[WHAT IS NEEDED]
According to the post about the zango project, what tool does Zango build with?
SOURCE DOCUMENT below:
In order to follow the remainder of this post please clone zango
from GitHub:
git clone git@github.com:DomainDrivenConsulting/zango.git
Zango is a very small Dogen project that builds with CMake. Here are some notes on the folder structure to help you navigate:
build/cmake
: additional CMake modules that are not part of the standard CMake distribution. We need this for ODB, Oracle and Dogen.data
: some application data that we will use to populate our database.projects
: where all the code lives.projects/input_models
: location of the Dogen models - in this case, we just have one. You could, of course, place it anywhere you'd like, but traditionally this is where they live.projects/northwind
: code output of the Dogen model. This is the key project ofzango
.projects/application
: our little command line driver for the application.
Now, before we get to look at the code I'd like to first talk about Northwind and on the relationship between Dogen and ODB.
Northwind Schema
Microsoft makes the venerable Northwind database available in CodePlex, at this location. I found a useful description of the Northwind database here, which I quote:
Northwind Traders Access database is a sample database that shipped with Microsoft Office suite. The Northwind database contains the sales data for a fictitious company called Northwind Traders, which imports and exports specialty foods from around the world. You can use and experiment with Access with Northwind database while you're learning and develop ideas for Access.
End of SOURCE DOCUMENT.
DATASET ENTRIES below:
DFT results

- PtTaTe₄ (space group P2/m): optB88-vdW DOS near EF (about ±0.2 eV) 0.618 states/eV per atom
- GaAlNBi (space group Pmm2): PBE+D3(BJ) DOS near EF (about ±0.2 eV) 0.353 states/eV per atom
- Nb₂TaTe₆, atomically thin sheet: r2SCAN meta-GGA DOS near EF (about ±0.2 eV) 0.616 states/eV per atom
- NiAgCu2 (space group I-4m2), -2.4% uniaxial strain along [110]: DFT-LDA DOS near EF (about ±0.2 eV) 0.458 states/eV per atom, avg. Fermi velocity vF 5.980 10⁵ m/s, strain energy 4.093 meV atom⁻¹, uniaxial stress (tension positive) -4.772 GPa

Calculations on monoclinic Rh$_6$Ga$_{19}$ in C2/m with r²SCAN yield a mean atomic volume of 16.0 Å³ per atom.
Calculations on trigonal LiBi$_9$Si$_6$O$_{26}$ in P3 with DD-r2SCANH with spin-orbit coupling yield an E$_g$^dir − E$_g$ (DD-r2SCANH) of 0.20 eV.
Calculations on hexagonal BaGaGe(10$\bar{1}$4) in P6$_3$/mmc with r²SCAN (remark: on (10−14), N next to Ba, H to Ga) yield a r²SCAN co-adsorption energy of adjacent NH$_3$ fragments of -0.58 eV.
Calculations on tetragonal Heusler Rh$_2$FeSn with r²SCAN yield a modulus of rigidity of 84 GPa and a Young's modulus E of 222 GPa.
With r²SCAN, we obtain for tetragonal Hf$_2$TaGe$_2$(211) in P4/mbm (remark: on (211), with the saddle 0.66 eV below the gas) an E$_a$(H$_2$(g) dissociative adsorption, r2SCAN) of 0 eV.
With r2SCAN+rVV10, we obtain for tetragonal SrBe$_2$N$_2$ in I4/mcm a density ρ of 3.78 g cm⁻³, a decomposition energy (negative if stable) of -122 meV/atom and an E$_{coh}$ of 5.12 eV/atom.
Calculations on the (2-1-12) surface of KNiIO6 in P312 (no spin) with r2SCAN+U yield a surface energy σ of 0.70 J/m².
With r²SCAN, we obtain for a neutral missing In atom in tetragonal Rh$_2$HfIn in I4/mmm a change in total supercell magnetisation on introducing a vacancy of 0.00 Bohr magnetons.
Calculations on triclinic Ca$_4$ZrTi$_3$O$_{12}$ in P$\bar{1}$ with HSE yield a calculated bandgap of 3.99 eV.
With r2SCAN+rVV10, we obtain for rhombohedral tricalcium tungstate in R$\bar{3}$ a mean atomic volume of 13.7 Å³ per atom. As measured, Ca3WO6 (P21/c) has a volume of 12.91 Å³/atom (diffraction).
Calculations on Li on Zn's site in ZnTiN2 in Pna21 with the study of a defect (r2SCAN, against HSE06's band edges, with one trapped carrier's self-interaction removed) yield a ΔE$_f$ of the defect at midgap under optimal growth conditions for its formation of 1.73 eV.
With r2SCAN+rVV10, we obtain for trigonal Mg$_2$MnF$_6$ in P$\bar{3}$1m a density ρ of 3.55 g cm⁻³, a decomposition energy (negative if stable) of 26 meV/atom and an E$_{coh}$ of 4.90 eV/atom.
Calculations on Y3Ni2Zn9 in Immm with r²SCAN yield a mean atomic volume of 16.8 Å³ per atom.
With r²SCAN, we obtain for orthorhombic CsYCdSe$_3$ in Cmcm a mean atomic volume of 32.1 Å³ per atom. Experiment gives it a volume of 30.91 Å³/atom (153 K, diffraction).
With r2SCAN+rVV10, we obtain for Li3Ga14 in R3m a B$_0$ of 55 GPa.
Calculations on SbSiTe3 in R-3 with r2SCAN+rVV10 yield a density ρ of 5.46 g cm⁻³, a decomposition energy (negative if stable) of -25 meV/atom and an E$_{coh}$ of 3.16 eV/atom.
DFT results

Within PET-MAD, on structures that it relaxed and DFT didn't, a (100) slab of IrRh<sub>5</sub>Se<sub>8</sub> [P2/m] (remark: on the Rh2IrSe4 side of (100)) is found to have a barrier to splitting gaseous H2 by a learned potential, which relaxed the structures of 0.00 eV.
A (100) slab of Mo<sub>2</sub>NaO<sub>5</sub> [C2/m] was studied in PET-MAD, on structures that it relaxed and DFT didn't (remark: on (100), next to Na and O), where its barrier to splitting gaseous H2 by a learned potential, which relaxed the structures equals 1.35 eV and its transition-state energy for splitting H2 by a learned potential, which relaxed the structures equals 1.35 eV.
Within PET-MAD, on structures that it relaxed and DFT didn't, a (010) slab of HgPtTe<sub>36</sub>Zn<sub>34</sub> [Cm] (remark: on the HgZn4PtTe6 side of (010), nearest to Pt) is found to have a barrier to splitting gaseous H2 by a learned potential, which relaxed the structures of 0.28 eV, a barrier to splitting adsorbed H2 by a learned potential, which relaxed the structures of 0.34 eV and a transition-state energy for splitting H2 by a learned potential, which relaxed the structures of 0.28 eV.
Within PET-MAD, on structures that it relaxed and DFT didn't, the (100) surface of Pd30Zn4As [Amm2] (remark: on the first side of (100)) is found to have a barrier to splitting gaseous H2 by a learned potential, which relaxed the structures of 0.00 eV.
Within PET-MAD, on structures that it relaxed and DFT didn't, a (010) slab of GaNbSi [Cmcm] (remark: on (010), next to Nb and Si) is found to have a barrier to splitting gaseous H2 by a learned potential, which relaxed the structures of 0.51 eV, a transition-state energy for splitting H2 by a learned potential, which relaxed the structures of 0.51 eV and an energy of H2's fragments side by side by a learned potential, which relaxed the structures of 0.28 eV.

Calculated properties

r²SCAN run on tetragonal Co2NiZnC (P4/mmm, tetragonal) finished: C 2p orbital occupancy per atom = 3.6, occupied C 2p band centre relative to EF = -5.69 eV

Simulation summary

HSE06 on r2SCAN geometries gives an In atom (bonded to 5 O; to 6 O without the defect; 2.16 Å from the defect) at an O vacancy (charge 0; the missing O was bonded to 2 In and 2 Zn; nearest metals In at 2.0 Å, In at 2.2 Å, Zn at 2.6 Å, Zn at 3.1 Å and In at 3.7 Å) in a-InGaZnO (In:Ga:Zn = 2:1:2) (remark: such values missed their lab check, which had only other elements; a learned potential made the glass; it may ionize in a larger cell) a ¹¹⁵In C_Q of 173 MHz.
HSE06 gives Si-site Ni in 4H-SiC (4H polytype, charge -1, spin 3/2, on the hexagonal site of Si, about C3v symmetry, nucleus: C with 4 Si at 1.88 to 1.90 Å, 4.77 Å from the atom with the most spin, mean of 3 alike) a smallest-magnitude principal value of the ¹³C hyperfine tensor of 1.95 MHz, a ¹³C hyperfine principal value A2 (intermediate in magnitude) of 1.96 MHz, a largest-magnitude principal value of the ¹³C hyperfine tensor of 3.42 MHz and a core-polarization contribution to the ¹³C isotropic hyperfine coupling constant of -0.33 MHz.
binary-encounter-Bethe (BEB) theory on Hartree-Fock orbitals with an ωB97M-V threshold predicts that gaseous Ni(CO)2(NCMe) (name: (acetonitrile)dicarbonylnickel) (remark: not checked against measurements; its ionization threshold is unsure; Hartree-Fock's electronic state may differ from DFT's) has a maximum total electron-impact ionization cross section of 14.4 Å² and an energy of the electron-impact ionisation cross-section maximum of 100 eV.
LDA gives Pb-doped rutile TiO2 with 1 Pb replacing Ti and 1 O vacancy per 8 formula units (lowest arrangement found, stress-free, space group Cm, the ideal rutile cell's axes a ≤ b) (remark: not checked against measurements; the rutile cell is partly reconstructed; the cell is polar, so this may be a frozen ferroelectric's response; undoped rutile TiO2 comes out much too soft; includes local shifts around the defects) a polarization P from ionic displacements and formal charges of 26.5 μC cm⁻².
End of DATASET ENTRIES.
[WRITTEN RESPONSE]
CMake